A controversial residential construction project in Southwest Harbor’s downtown village has prompted ongoing challenges from next door homeowners who are opposed to it, pitting neighboring seasonal residents against each other.
The town appeals board this month denied the first challenge filed by the abutters, William and Martha ‘Kay’ MacIntosh, of a guest house that is being added to their neighbor’s home and threatening what they say is the privacy of their own nearby guest room.
The board ruled that the couple did not file their appeal within the required 30 days of the building permit being issued last December. But the MacIntoshes are not giving up, and are asking the town to reconsider their appeal.
It’s not the first time seasonal MDI residents have come out strongly against a residential project.
But this project, which will have a modern look at odds with the more traditional properties around it, has demonstrated the unexpected ways in which a recently passed state law that has made it easier to build accessory dwelling units — for the purpose of addressing Maine’s housing shortage — may be helping to stir up conflict between the residents of wealthier seasonal communities.
The owner of 72 Clark Point Road, New York real estate attorney Justin Podjasek, is building a guesthouse on the foundation of a former greenhouse on the property that, according to town records, was granted a variance from local building codes in 2012 — when both properties were owned by the same person. The anticipated cost of the guesthouse project is $750,000, according to town records.
The dispute was first reported by the Quietside Journal.
The MacIntoshes, who spend winters in Chestertown, Maryland and own the house at 76 Clark Point Road, say that despite the 2012 variance, the town’s code enforcement officer should not have granted Podjasek a building permit. The project is going up right next to a window in the guest room above their garage, which will negate their guests’ privacy, they said.
The greenhouse was built within two feet of the Macintoshs’ property line, in violation of the 15-foot setback requirement, and despite the granted variance it remained a nonconforming structure, the McIntoshes maintain. Because of this, the town’s rules say Podjasek’s application to build a guesthouse on the nonconforming greenhouse footprint should have been considered by the Planning Board, not the code enforcement officer, the Macintoshes said.
In their appeal documents, the MacIntoshes say that the decision to approve the building permit by Code Enforcement Officer John Larson should therefore be nullified, which also would nullify the 30-day appeal deadline.
The couple says the guesthouse actually is being built less than a foot away from their property line — which is not consistent with the 2012 variance granted by the town — and that there is a question of whether the variance was properly granted to begin with.
Podjasek did not respond to a request for comment on the controversy.

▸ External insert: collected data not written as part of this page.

Calculated properties

Compound & Space group & System & Theory & Remark & Result & lab value \\
\hline
MnCo2Pt9 & P4/mmm & - & PBEsol & - & net magnetization 0.82 μB per atom & - \\
In$_{2}$O$_{3}$ & C2/m & at 5 GPa & SCAN+rVV10 & - & theoretical smallest direct gap 1.330 eV & In2O3 (bixbyite, Ia-3) at ambient pressure: band gap = 2.9 eV (direct) \\
Ti$_{2}$Cl$_{3}$Br$_{3}$ & Amm2 & +3% biaxial strain in the (010) plane & HSE06+D3(BJ) & - & theoretical smallest direct gap 1.652 eV & - \\
C$_{4}$H$_{8}$N$_{3}$O$_{4}$P & P1 & at 1.5 GPa & LDA & - & theoretical smallest direct gap 3.313 eV & - \\
CSe$_{2}$ & Pna2$_{1}$ & - & mBEEF & doubtful: it includes the strain energy of another functional's geometry & energy difference ΔE with respect to the Pnma phase 0.16 meV atom⁻¹ & - \\
TaCsI$_{6}$ & C2/m & - & PET-OMat-S (machine-learned potential) & - & lowest zone-center optical phonon frequency (negative if imaginary) 17.28 cm^-1 & - \\
Fe$_{4}$LaCaGe$_{4}$ & P4/mmm & - & SevenNet-0 (machine-learned potential) & - & atomic volume 17.5 Å^3/atom & - \\
Ga4Al3N2As5 & Imm2 & - & LDA & doubtful: it includes the strain energy of another functional's geometry & ΔH$_{f}$ -0.39 eV/atom & - \\
Cd$_{4}$HfSc$_{3}$ & P4/mmm & on the lattice of Sc3HfZn4 & r2SCAN+SOC & doubtful: the average over energy may be far from the value at the Fermi level itself, and can even change the other way & N(E) within ~0.2 eV of E$_{F}$ 0.891 states/eV per atom & - \\
ZnIr$_{3}$Nb$_{2}$ & P4/mmm & - & MACE-MPA-0 (machine-learned potential) & - & atomic volume 15.5 Å^3/atom & - \\
HfCl$_{4}$ & P2/c & -1% biaxial strain in the (001) plane & SCAN & - & theoretical smallest direct gap 4.306 eV & - \\
CsCl3 & R-3m & - & PBEsol+D3(BJ) & - & lowest zone-center optical phonon frequency (negative if imaginary) 37.14 cm^-1 & - \\
Zr$_{2}$SeS & Aem2 & - & PET-OMat-S (machine-learned potential) & - & atomic volume 19.5 Å^3/atom & - \\
ZnCd$_{3}$Te$_{2}$Se$_{2}$ & Cm & P1 order with 50% unlike pairs & r²SCAN & - & electron band mass 0.10 m₀ & - \\
Ga$_{2}$Pt$_{2}$ScAg & P-3m1 & - & SCAN & - & N(E) within ~0.2 eV of E$_{F}$ 0.339 states/eV per atom & - \\
Fe6Cu3PdNi2 & P4/mmm & - & HISS & - & net magnetization 1.69 μB per atom & - \\
Ga$_{2}$Mn$_{2}$S$_{5}$ & P-3m1 & spins alternating (11-20) planes & r2SCAN+rVV10 & - & net magnetization 0.00 μB per atom & - \\
ZrPtSe$_{3}$Te & Pm & - & r2SCAN+rVV10 & - & ΔH$_{f}$ -0.87 eV/atom & - \\
Zn2In2S5 & R3m & -1.5% biaxial strain in the (11-20) plane & r2SCAN+D3(BJ) & - & strain-induced change in total energy 3.354 meV atom⁻¹; average of the two in-plane principal stresses (tension taken as positive) -1.588 GPa & - \\
Cu2CdSnTe4 & Ama2 & - & SevenNet-l3i5 (machine-learned potential) & - & Voigt–Reuss–Hill shear modulus 14.08 GPa; Young's modulus E in the Hill approximation 37.97 GPa; Voigt-Reuss-Hill Poisson ratio ν$_{VRH}$ 0.348; polycrystalline P-wave velocity 3.224 km s⁻¹; aggregate shear-wave velocity V$_{S}$ 1.555 km s⁻¹; θ$_{D}$ from the mean sound velocity 165.7 K & - \\
PbSb$_{2}$O$_{6}$ & P-31m & +1.5% uniaxial strain along [1-100] & HSE06@PBE & - & theoretical band gap E$_{g}$ 2.99 eV & PbSb2O6 (P-31m): optical gap = 3.54 eV (taking the edge as indirect, at an unstated temperature, by diffuse reflectance, on a powder) \\
Au$_{4}$MgAs$_{2}$ & P4$_{2}$/mnm & on the lattice of MgAu4P2 & r2SCAN-L & - & theoretical band gap E$_{g}$ 0.00 eV & - \\
GeIBr$_{2}$ & C2/m & - & HSE06+D3 & - & cell length a 7.240 Å; b lattice parameter 12.04 Å; cell length c 8.202 Å; theoretical density 3.545 g/cm³; mean nearest-neighbour distance 2.345 Å; β angle of the conventional unit cell 109.6 deg & - \\
Ba1 Bi2 Ge1 & Cmcm & - & PBEsol & doubtful & N(E) within ~0.2 eV of E$_{F}$ 0.385 states/eV per atom & - \\
AlCaBr$_{6}$ & Fm-3m & - & HSE03 & - & N(E) within ~0.2 eV of E$_{F}$ 0.924 states/eV per atom & - \\
GaPt$_{6}$Nb & P4/mmm & - & PET-OMat-S (machine-learned potential) & - & C44 85.63 GPa; Voigt-Reuss-Hill Poisson ratio ν$_{VRH}$ 0.340; polycrystalline P-wave velocity 4.275 km s⁻¹; aggregate shear-wave velocity V$_{S}$ 2.105 km s⁻¹; θ$_{D}$ from the mean sound velocity 281.0 K & - \\
AlGa$_{2}$NSb$_{2}$ & P3m1 & - & LDA & - & N(E) within ~0.4 eV of E$_{F}$ 0.236 states/eV per atom & - \\
Pt$_{6}$IrFe & I4/mmm & - & rMS-RPBEl & - & N(E) within ~0.2 eV of E$_{F}$ 0.761 states/eV per atom; spin polarisation in the vicinity of the Fermi level 8.85 %; largest single-site spin moment (m$_{max}$) 3.399 Bohr magnetons & - \\
Au$_{3}$InSbBi & P2$_{1}$/m & - & PBEsol & - & cell length a 7.104 Å; b lattice parameter 4.325 Å; cell length c 8.894 Å; theoretical density 12.74 g/cm³; mean nearest-neighbour distance 2.791 Å; β angle of the conventional unit cell 98.69 deg & - \\
VNbI$_{6}$ & P-31m & - & r2SCAN+D3(BJ) & - & cell length a 7.147 Å; cell length c 6.519 Å; theoretical density 5.214 g/cm³; mean nearest-neighbour distance 2.800 Å; minimum distance from Nb to its nearest neighbors 2.798 Å; maximum distance from Nb to its first-shell neighbors 2.798 Å & - \\
SnSi$_{3}$C$_{2}$Ge$_{2}$ & Cm & at 3 GPa & PET-OMat-S (machine-learned potential) & - & atomic volume 16.0 Å^3/atom & - \\
Al$_{4}$B$_{2}$As$_{5}$Sb & P3m1 & - & rSCAN & doubtful: it includes the strain energy of another functional's geometry & ΔH$_{f}$ -0.16 eV/atom & - \\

The MacIntoshes’ attorney, Patrick Lyons, also did not respond to a request for comment.
Larson said Monday that he granted the building permit in December, at least in part, because of a new state law that went into effect in 2023 that allows accessory dwelling units to be built on residential lots that already have homes on them — which was passed to address Maine’s statewide shortage of year-round housing.

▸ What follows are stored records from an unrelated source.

DFT (r2SCAN) run on (N2)_i in a-InZnO (In:Zn = 1:3), at a site beside a void where it rests at charge 0 as an N2 molecule, with N bonded to no metal, and N bonded to Zn at 2.26 Å, Fermi level at the conduction band minimum, against N2 gas (remark: a learned potential made the glass; not checked against measurements; without dispersion; one site in one model; includes a lasting rearrangement of the glass) finished: energy required to form the defect in charge state 0 = 1.73 eV
CCSD(T)//ωB97X-D3(BJ) run on gas-phase dissociative electron attachment e⁻ + SiMe2(NEtMe) → SiMe(NEtMe) + CH3⁻ (remark: not checked against measurements) finished: thermochemical reaction threshold ΔE(0 K) = 1.93 eV
DFT-PBEsol run on zinc-blende GaAs (F-43m), Cl migration by the interstitial mechanism, path: the lowest for long-range travel, charge +1 (remark: a rival form or path lies close; the same calculation in r2SCAN missed its lab check) finished: lowest principal component of the activation elastic dipole tensor, transition state minus the orientation average of the ground state (positive if the crystal expands) = -0.3 eV, middle principal value of the elastic dipole difference between the transition state and the orientational average of the ground state, positive for expansion = 0.7 eV, max. principal value of the migration dipole tensor, transition state minus orientational average of the ground state (> 0 for expansion) = 5.5 eV
r2SCAN+rVV10 run on F-doped silicon oxide (SiOF) with 7 at.% F (amorphous Si36F8O68 model), one Xe atom, at one cell's lowest site, centred 3.17 Å from the nearest atom of the undisturbed glass, closest contact Xe to O 3.35 Å (remark: not checked against measurements; the glass is a bond-switching model) finished: incorporation energy E_inc (free-gas reference, negative means bound) = -0.28 eV, zero-point energy (ZPE) contribution to the energy of solution = 0.01 eV
ωB97M-V//r2SCAN+rVV10 run on amorphous HfO2 film surface with an areal OH density of 6.7/nm², reaction O-H* + HfCpCl3 → O-Hf(C5H5)Cl2* + HCl (HfCpCl3 = trichloro(cyclopentadienyl)hafnium) at a full inhibitor layer of bis(dimethylamino)dimethylsilane (bound by SiMe2(NMe2)2 + H* → SiC4H12N* + C2H7N; 1.7 per nm²), less one molecule per cell,, 1.19 nm² cell (remark: not checked against measurements; one patch of a glass that a learned potential made) finished: reaction energy from the separated reactants to the adsorbed products = -0.89 eV
hybrid DFT (HSE06) run on an adatom of P on free-standing monolayer 2H-MoS2 (remark: the same atoms are lower as another defect; not checked against measurements) finished: formation energy when neutral (from black P) = 2.91 eV
DLPNO-CCSD(T)/CBS//B3LYP-D4 plus ωB97M-V/SMD solvation run on the aqueous cleavage of the Si-Cl bond of Si(OSiH3)(OH)2-Cl (a cluster model of SiO2 with leftover Cl) by HF, 3 further explicit waters, etchant at 1 mol/L, associative path (remark: this method missed its lab check; the change with temperature is unreliable) finished: lg(k/s⁻¹) per bond from Eyring theory at 80 °C and c(etchant) = 1 mol/L = 3.3
r2SCAN ΔSCF on r2SCAN+rVV10 geometries run on clean m-ZrO2(-111), C atom (bonded to O and 2 C) of intact adsorbed hexafluoroacetylacetone (enol), coverage 0.75 per nm² (remark: not checked against measurements; at best metastable, as a reacted form is lower) finished: change in carbon 1s binding energy from that of carbon bonded to O and 2 C in gaseous hexafluoroacetylacetone at heavy-atom distances of 1.23, 1.43 and 1.54 Å = -2.56 eV, initial-state part of the C 1s shift (relative to C bonded to O and 2 C in gaseous Hhfac, 1.23, 1.43 and 1.54 Å from its heavy neighbours) = -1.21 eV, final-state (screening) part of the C 1s shift (relative to C bonded to O and 2 C in gaseous Hhfac, 1.23, 1.43 and 1.54 Å from its heavy neighbours) = -1.35 eV
DFT (r2SCAN) run on a regular Si-Si bond near the interface of SiO2 on relaxed Si0.25Ge0.75(001), 0.7 Å into the Si0.25Ge0.75 from interface 2, total charge 0, reaction: Si-Si + H2 → Si-H + H-Si (remark: one path at one site in one model; a route with other bond changes is lower; not checked against measurements) finished: transition-state energy, ETS, with the bare neutral site and H2 in the gas phase as the energy zero = 2.97 eV
harmonic transition-state theory on RPBE//rev-vdW-DF2 run on reaction between adsorbed cyclo[C(C(CH)(CH3))CCHC(CH3)(O)CHCH] and adsorbed O that yields adsorbed cyclo[C(C(C)(CH3))CCHC(CH3)(O)CHCH] and OH on Ru(10-11) finished: log10 of the forward rate constant in site⁻¹ s⁻¹ at 200 °C and unit coverages = -4.7, log10 of the forward rate constant in site⁻¹ s⁻¹ at 300 °C and unit coverages = -1.5, log10 of the forward rate constant in site⁻¹ s⁻¹ at 400 °C and unit coverages = 0.7, log10 of the backward rate constant in site⁻¹ s⁻¹ at 300 °C and unit coverages = 2.9
a collision-limit estimate on PBE0-D3(BJ) run on gas-phase reaction SiMe3(nBu) → SiMe3 + nBu (remark: not checked against measurements) finished: log10 of an upper bound on the high-pressure rate constant in s⁻¹ at 200 °C = -18.9, log10 of an upper bound on the high-pressure rate constant in s⁻¹ at 300 °C = -12.1, log10 of an upper bound on the high-pressure rate constant in s⁻¹ at 400 °C = -7.3
PBEsol ΔSCF on r2SCAN+rVV10 geometries run on (2×2) phase of fcc-site O on Ir(111) at 1/4 ML coverage, C atom (in C10H9Ru; bonded to 2 C and Ru, and to Ir of the surface) of the adsorbed product of the step RuCp2 → C10H9Ru* + H* (RuCp2 dissociates at a C-H bond of a ring), coverage 0.98 per nm² (remark: not checked against measurements; the product may have lower forms) finished: EB(C 1s) + Φ(adsorbate-free surface) − EB(C 1s, C bonded to H, 2 C and Ru in RuCp2 gas) = -0.62 eV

Larson said that the new guesthouse is under the neighborhood’s 25-foot height limit — which the Macintoshes dispute — and, because it is being built on the pre-existing footprint of the former greenhouse, it does not have more nonconformity than the greenhouse did.
“I don’t see it as a change in use,” he said.
Larson said the guesthouse will have a modern architectural look, including a rooftop deck, and will stand out from the more traditional houses that surround it, but the town does not have any restrictions on architectural styles.
The code enforcement officer noted that the MacIntoshes first contacted him about the project in February — which still was beyond the 30-day window to appeal his building permit — but for some reason decided not to file their appeal until May.
The MacIntoshes said they are asking the appeals board to reconsider their petition, but are not sure when the board might do so. If the town sticks with its position, they said, they likely will appeal the matter in court.
“We’re just unhappy enough that we’re prepared to take this as far as we can,” Kay MacIntosh said.